TASK GOAL - List all the reputation figures shown in the forum thread about matching character blocks with regular expressions, in the order they appear.

SOURCE EXTRACT -
Reputation: 681
Help with regular expressions needed. I'm trying using regular expressions and preg_match_all
find blocks <character>...</character>
. Here is how my data looks like:
<character>
杜塞尔多夫
杜塞爾多夫
<div class="hp">dùsàiěrduōfū<div class="hp">dkfjdkfj</div></div>
<div class="tr"><span class="green"><i>г.</i></span> Duesseldorf (<i>Deutschland</i>)</div>
<div class="tr"></div>
</character>
<character>
我, 是谁
<div class="hp">текст</div>
<div class="tr">some text in different languages</div>
</character>
I tried \<character\>.*\<\/character>
but unfortunately it didn't work. Any suggestions?
Upvotes: 1
Views: 182
Reputation: 11444
Unless you're required at gunpoint to use regular expressions to do this, DOMDocument will be far more accurate.
<?php
$dom = new DOMDocument;
$dom->loadXML($data);
$character_nodes = $dom->getElementsByTagName('character');
// use $character_nodes...
?>
Upvotes: 5
Reputation: 12791
If using the preg
family of functions, your regular expression should be:
/\<character>(.*?)\<\/character>/s
The non-greedy operator ?

EXTRACTED INFORMATION -

* Hf3NiPd3As4 (space group Pm, #6): r2SCAN meta-GGA cell volume per atom 17.4 Å³/atom
* C54 TiGe2 (space group Fddd, #70): r2SCAN meta-GGA volume-normalized absorption cross section of a small nanosphere in water (400–700 nm) 9.8 μm²/μm³, volume-normalized absorption cross section of a small nanosphere in water (700–1350 nm) 4.9 μm²/μm³
* Hf3CoGa3 (space group C2/m, #12): r2SCAN meta-GGA absolute local spin moment on Co including SOC 0.91 μ_B
* Y2NiRhB2N2 (space group P-4m2, #115): r2SCAN meta-GGA volume-normalized absorption cross section of a small nanosphere in water (400–700 nm) 21 μm²/μm³, volume-normalized absorption cross section of a small nanosphere in water (700–1350 nm) 11 μm²/μm³
* AgNi2GaF8 (space group Cmmm): r2SCAN+U paramagnetic Curie–Weiss temperature -24 K
* Ce3Pb4Sn3 (space group Cmmm, #65): r2SCAN meta-GGA ρλ along the worst axis 25.8 ×10⁻¹⁶ Ω m², spin polarization of the current -1 %
* C13H12N4O (space group P-1, #2): r2SCAN+rVV10 formation energy from the elements -0.02 eV per atom
* Sc2NbPd9 (space group P4/mmm, #123): r2SCAN meta-GGA minimum Nb–Pd interatomic distance 2.75 Å, NN Pd–Pd separation 2.75 Å, minimum Sc–Pd interatomic distance 2.77 Å
* MgAu4Al (space group C2/m, #12): r2SCAN meta-GGA incompressibility 125 GPa
* Cu2Au2Ga (space group Cmc21, #36): r2SCAN meta-GGA volume-normalized absorption cross section of a small nanosphere in water (400–700 nm) 18 μm²/μm³, volume-normalized absorption cross section of a small nanosphere in water (700–1350 nm) 3.3 μm²/μm³
* NH4CmP4O12 (space group C2/c): r2SCAN meta-GGA energy above the convex hull 0.0 meV atom⁻¹, energy of cohesion 5.10 eV per atom, density 3.91 g/cm³, net magnetisation 7 μB per formula unit, SOC-corrected formation energy -2.119 eV per atom
* CrFe3B2 (space group Fmm2): r2SCAN meta-GGA site-resolved magnetic moment (Cr) 0.55 μ_B, site-resolved magnetic moment (B) -0.13 μ_B
* SbP4O12 (space group C2/c, #15): r2SCAN meta-GGA calculated bandgap energy 0.50 eV
* C20H20AgF6N4Sb (space group I-4), 121Sb Mössbauer spectrum: r2SCAN+rVV10 chemical isomer shift of antimony with respect to InSb 9.91 mm/s, Mössbauer quadrupole coupling of antimony 0.25 mm/s, electric field gradient V_zz at Sb -0.56 ×10²¹ V/m², antimony electric field gradient (EFG) asymmetry parameter 0.00
* Ba6AsS2I3 (space group C2/m, #12): r2SCAN+rVV10 Ba 5d PDOS at E_F (states/eV/Ba atom) 0.74, As 4s PDOS at E_F (states/eV/As atom) 0.001, As 4p PDOS at E_F (states/eV/As atom) 0.048, S 3p PDOS at E_F (states/eV/S atom) 0.024, I 5p PDOS at E_F (states/eV/I atom) 0.032
* Y4CuTe2Se (space group P2/m, #10): r2SCAN+rVV10 Y 4d orbital occupancy per atom 2.2, centre of gravity of the occupied Y 4d states with respect to the Fermi energy -2.58 eV, Cu 3d orbital occupancy per atom 9.6, centre of gravity of the occupied Cu 3d states with respect to the Fermi energy -3.27 eV, Te 5s orbital occupancy per atom 1.6, centre of gravity of the occupied Te 5s states with respect to the Fermi energy -12.32 eV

SOLUTION TO THE PROBLEM - The reputation figures are 681, 11444 and 12791.